The legislation defines meat as “any edible portion of a livestock carcass that does not contain lab-grown, cell-cultured, insect or plant-based food products.” If passed by the Senate and signed into law, the state would tag or mark plant-based meat alternative food products violating this law in order to “give notice that the food is, or is suspected of being, adulterated or misbranded.” The tag would indicate the products have been detained or embargoed and indicate they should not be consumed, removed from the premises or disposed of by sale or otherwise until a court grants permission. However, tagged perishable foods are allowed to be moved to a suitable storage place, the bill states. The tag or marking would be removed if the food was found to not be misbranded.
The bill also blocks plant-based meat brands from including claims comparing the food’s nutritional values to that of meat.
“Our goal here today with this bill is to have clear and accurate labeling so the consumer has no doubt what they’re purchasing,” Rep. Buckley said during the bill’s debate, Dallas News reported. “The most frequent call I’ve gotten is from vegetarians that are for this bill. It is not anti-plant based, anti-cell culture.”
How have industry groups responded?
Texas livestock groups including the Texas & Southwestern Cattle Raisers Association (TSCRA), Texas Poultry Federation and Texas Pork Producers Association have expressed their support for the bill.
“Truth in labeling is important,” the TSCRA tweeted after the House’s passage of the bill last week. “We’re one step closer to getting rid of misleading packaging on fake meat in TX.”
Plant-based industry groups including the Plant Based Food Association (PBFA) and The Good Food Institute (GFI) have spoken out against the bill. The PBFA registered its opposition to the bill in March, calling the bill a “misguided attack on innovation and all food producers’ free speech rights to use words and phrases that consumers understand.”
“The bill presents an attempt to impose new restrictions on how plant-based companies communicate with their customers, infringing on their First Amendment rights to label their foods with clear, non-misleading terms,” PBFA said in its statement.
Scott Weathers, senior policy specialist at GFI, said the bill is “a patchwork of unnecessary regulation that will make it harder for Texans to do business.”
“Label censorship bills are attempts to use the power of state legislatures to kneecap the plant-based industry, including real companies and real people who are serious about producing more sustainable, climate-forward foods,” he said. “Fortunately, consumer demand for plant-based products is exploding, including in Texas. In just the past two years, the plant-based industry grew more than twice as fast as overall food sales. We look forward to seeing the Texas Senate reject this unconstitutional proposal.”

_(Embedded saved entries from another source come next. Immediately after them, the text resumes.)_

Calculated properties

[DFT-r2SCAN] calcium titanium oxide (Ca2Ti3O8) (C2/m, No. 12): computed minimum direct band gap = 3.43 eV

CuSeO₄·5H₂O (space group P1̄, #2) by r2SCAN+rVV10 → shear modulus 15.8 GPa, Young's modulus 41.6 GPa, Poisson ratio 0.32, density 2.70 g/cm³, hydrostatic bulk modulus 36.3 GPa, universal anisotropy index 0.70; vs experiment: density = 2.56 g/cm³
BaSrRhCu (space group R3m, #160) by r2SCAN+rVV10 → shear modulus 9.7 GPa, Young's modulus 25.8 GPa, Poisson ratio 0.33, density 5.02 g/cm³, hydrostatic bulk modulus 23.0 GPa, universal anisotropy index 6.5
Ba6Ni5O15 (space group R32) by r2SCAN+U → shear modulus 51.2 GPa, Young's modulus 133 GPa, Poisson ratio 0.30, density 6.21 g/cm³, hydrostatic bulk modulus 108 GPa, universal anisotropy index 0.49
Ti₂Ni₃Cu₃ (space group R32, #155) by r2SCAN → shear modulus 57.0 GPa, Young's modulus 155 GPa, Poisson ratio 0.36, density 7.88 g/cm³, hydrostatic bulk modulus 179 GPa, universal anisotropy index 0.90
Nb₃Se₄ (space group P6₃/m, #176) by r2SCAN → shear modulus 45.2 GPa, Young's modulus 113 GPa, Poisson ratio 0.25, density 6.41 g/cm³, hydrostatic bulk modulus 73.7 GPa, universal anisotropy index 0.53
Sm₉Ga₄ (space group I4/m, #87) by r2SCAN → shear modulus 25.9 GPa, Young's modulus 66.5 GPa, Poisson ratio 0.28, density 7.50 g/cm³, hydrostatic bulk modulus 50.9 GPa, universal anisotropy index 0.59
YScRu (space group P6̄2m, #189) by r2SCAN → shear modulus 30.8 GPa, Young's modulus 83.5 GPa, Poisson ratio 0.35, density 6.06 g/cm³, hydrostatic bulk modulus 95.3 GPa, universal anisotropy index 0.28
HfMnRh₄Zn₂ (space group P4/mmm, #123) by r2SCAN → shear modulus 80.1 GPa, Young's modulus 211 GPa, Poisson ratio 0.32, density 11.2 g/cm³, hydrostatic bulk modulus 192 GPa, universal anisotropy index 0.63
Cs₅FeO₄ (space group P2₁/c, #14) by r2SCAN+U+rVV10 → shear modulus 10.9 GPa, Young's modulus 29.0 GPa, Poisson ratio 0.33, density 5.15 g/cm³, hydrostatic bulk modulus 27.4 GPa, universal anisotropy index 0.24
Ca₂SeS (space group R3̄m, #166) by r2SCAN → shear modulus 39.4 GPa, Young's modulus 95.9 GPa, Poisson ratio 0.22, density 3.23 g/cm³, hydrostatic bulk modulus 56.4 GPa, universal anisotropy index 0.25
ZrRu₄Al₃ (space group P4/mmm, #123) by r2SCAN → shear modulus 103 GPa, Young's modulus 265 GPa, Poisson ratio 0.29, density 8.36 g/cm³, hydrostatic bulk modulus 210 GPa, universal anisotropy index 0.01
Ca₄Al₆O₁₂(SO₄) (space group I4̄, #82) by r2SCAN → shear modulus 34.3 GPa, Young's modulus 89.5 GPa, Poisson ratio 0.30, density 2.55 g/cm³, hydrostatic bulk modulus 76.3 GPa, universal anisotropy index 0.45; vs experiment: Ca4Al6O12(SO4) (ye'elimite, I4132): density = 2.61 g/cm³ (measured specific gravity)
Ta₃NbCr₈ (space group P3m1, #156) by r2SCAN → shear modulus 84.6 GPa, Young's modulus 229 GPa, Poisson ratio 0.35, density 10.6 g/cm³, hydrostatic bulk modulus 255 GPa, universal anisotropy index 0.13
ZnSnWO6 (space group P-31c) by r2SCAN → shear modulus 89.2 GPa, Young's modulus 233 GPa, Poisson ratio 0.31, density 7.67 g/cm³, hydrostatic bulk modulus 200 GPa, universal anisotropy index 0.14
Sc₂CoAuC (space group P4/mmm, #123) by r2SCAN → shear modulus 72.3 GPa, Young's modulus 184 GPa, Poisson ratio 0.27, density 7.76 g/cm³, hydrostatic bulk modulus 132 GPa, universal anisotropy index 0.71
MnMoN₂ (space group P6₃/mmc, #194) by r2SCAN → shear modulus 134 GPa, Young's modulus 342 GPa, Poisson ratio 0.28, density 7.45 g/cm³, hydrostatic bulk modulus 259 GPa, universal anisotropy index 0.46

crystal, space group, system, method, remark, substitutional energy [eV]
MgZn5SeTe5, "P1, No. 1", "Bi_{Zn} (site 1 of 5), 1/10 substitution", PBEsol, -, 1.97
CdHgTe2, "P3m1, No. 156", "Sb_{Hg}, 1/9 substitution", PBEsol, doubtful, 1.50
hexagonal InGaO3, -, "Na_{In}, 1/6 substitution", r2SCAN, -, 4.69
CaMg2Ir, "Cmcm, No. 63", "Ag_{Mg}, 1/16 substitution", r2SCAN, -, 0.61
MgCd2Zn3S6, "P3m1, No. 156", "As_{S} (site 3 of 6), 1/24 substitution", PBEsol, doubtful, 2.35
δ-Al3Ni2, -, "Bi_{Ni}, 1/12 substitution", PET-OMat-S (machine-learned potential), -, 4.33
Cs2ScCl5, "P4/mmm, No. 123", "Se_{Cl} (6-fold site), 1/20 substitution", r2SCAN, -, 3.24
TiNb3Mo4, "Pmmm, No. 47", "Ta_{Nb} (site 1 of 2), 1/12 substitution", PBEsol, -, -0.09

First-principles data

Compound  Symmetry  System  Functional  Remark  Result
tetragonal Ta$_{5}$Si$_{3}$  -  N$_{\mathrm{i}}$  r²SCAN  -  binding energy of one added N atom 0.41 eV; volume that one added N atom takes up 7.7 Å³; change of the cell's net moment with one N atom added 0.00 μB
NbNi$_{5}$Cu$_{2}$  I4/mmm  N$_{\mathrm{i}}$  r²SCAN  -  binding energy of one added N atom -0.14 eV; volume that one added N atom takes up 8.8 Å³; change of the cell's net moment with one N atom added 0.00 μB
ScZr3N4  Pm-3m  interstitial N  r²SCAN  sensitive to the k-mesh  binding energy of one added N atom -2.67 eV
L12 HfAl$_{3}$  -  N$_{\mathrm{i}}$  r²SCAN  -  binding energy of one added N atom 0.41 eV; volume that one added N atom takes up 5.0 Å³; change of the cell's net moment with one N atom added 0.00 μB
BaMg$_{3}$Ga$_{2}$  C2/m  N$_{\mathrm{i}}$  r²SCAN  -  binding energy of one added N atom 0.70 eV; volume that one added N atom takes up 1.9 Å³; change of the cell's net moment with one N atom added 0.00 μB
Hf$_{2}$InN  P6$_{3}$/mmc  N$_{\mathrm{i}}$  r²SCAN  -  binding energy of one added N atom 0.52 eV; volume that one added N atom takes up 11.9 Å³; change of the cell's net moment with one N atom added 0.00 μB
SrAl$_{4}$  I4/mmm  N$_{\mathrm{i}}$  r²SCAN  -  binding energy of one added N atom 1.05 eV; volume that one added N atom takes up 2.5 Å³
YHfN2  R-3m  interstitial N  r²SCAN  -  binding energy of one added N atom -2.39 eV; volume that one added N atom takes up 14.5 Å³; change of the cell's net moment with one N atom added 0.00 μB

Calculated properties

- Zr3Sc3Ru2Pd4 [I4/mmm], (110) biaxial strain, ε = -0.8%: HSE06 electronic density of states near the Fermi level (within about 0.4 eV) 0.490 states/eV per atom, E_strain 1.917 meV per atom, average in-plane stress (tensile positive) -2.244 GPa
- Hf2TiZr6Ag3 [Cmmm], (001) biaxial strain, ε = +1.5%: r²SCAN electronic density of states near the Fermi level (within about 0.4 eV) 0.844 states/eV per atom, E_strain 3.021 meV per atom, average in-plane stress (tensile positive) 1.441 GPa
- TaNiCo4 [F-43m]: LDA electronic density of states near the Fermi level (within about 0.4 eV) 1.587 states/eV per atom, spin polarization near E_F -47.83 %, maximum site-projected spin moment 0.879 Bohr magnetons
- Pd4Pt [Fmmm]: optB86b-vdW+SOC electronic density of states near the Fermi level (within about 0.4 eV) 1.622 states/eV per atom
- Zn2P [C2/m]: PBEsol electronic density of states near the Fermi level (within about 0.4 eV) 0.291 states/eV per atom, frequency of the highest optical mode at Γ in the computed cell 462.8 1/cm
- rutile-type RuO2: SG4 electronic density of states near the Fermi level (within about 0.4 eV) 0.686 states/eV per atom
- Ti2V3Fe [R-3m]: HSE06 electronic density of states near the Fermi level (within about 0.4 eV) 0.566 states/eV per atom
- V3Mo2 [Fmmm]: r²SCAN electronic density of states near the Fermi level (within about 0.4 eV) 1.032 states/eV per atom, frequency of the highest optical mode at Γ in the computed cell 294.9 1/cm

The bill follows a slew of legislation aimed at regulating plant-based food product labeling. Last month, the Dairy Pride Act was reintroduced to the U.S. House of Representatives and Senate that would ban plant-based dairy alternative products from using dairy-related terms on their labels. Tofurky and GFI last month lost an appeal to block a Missouri labeling law that would make it illegal for plant-based meat producers to represent products as containing animal meat. Several other legal battles over similar state-level regulations are ongoing in states including Louisiana and Arkansas.
What’s next?
The bill was introduced in the Texas Senate last Wednesday, and was read for the first time and referred to the Senate’s Business & Commerce committee yesterday. If the bill passes through the committee, it will be brought to the Senate floor for debate, where it may be further amended. If passed in the Senate, the law will go into effect on September 1, 2021.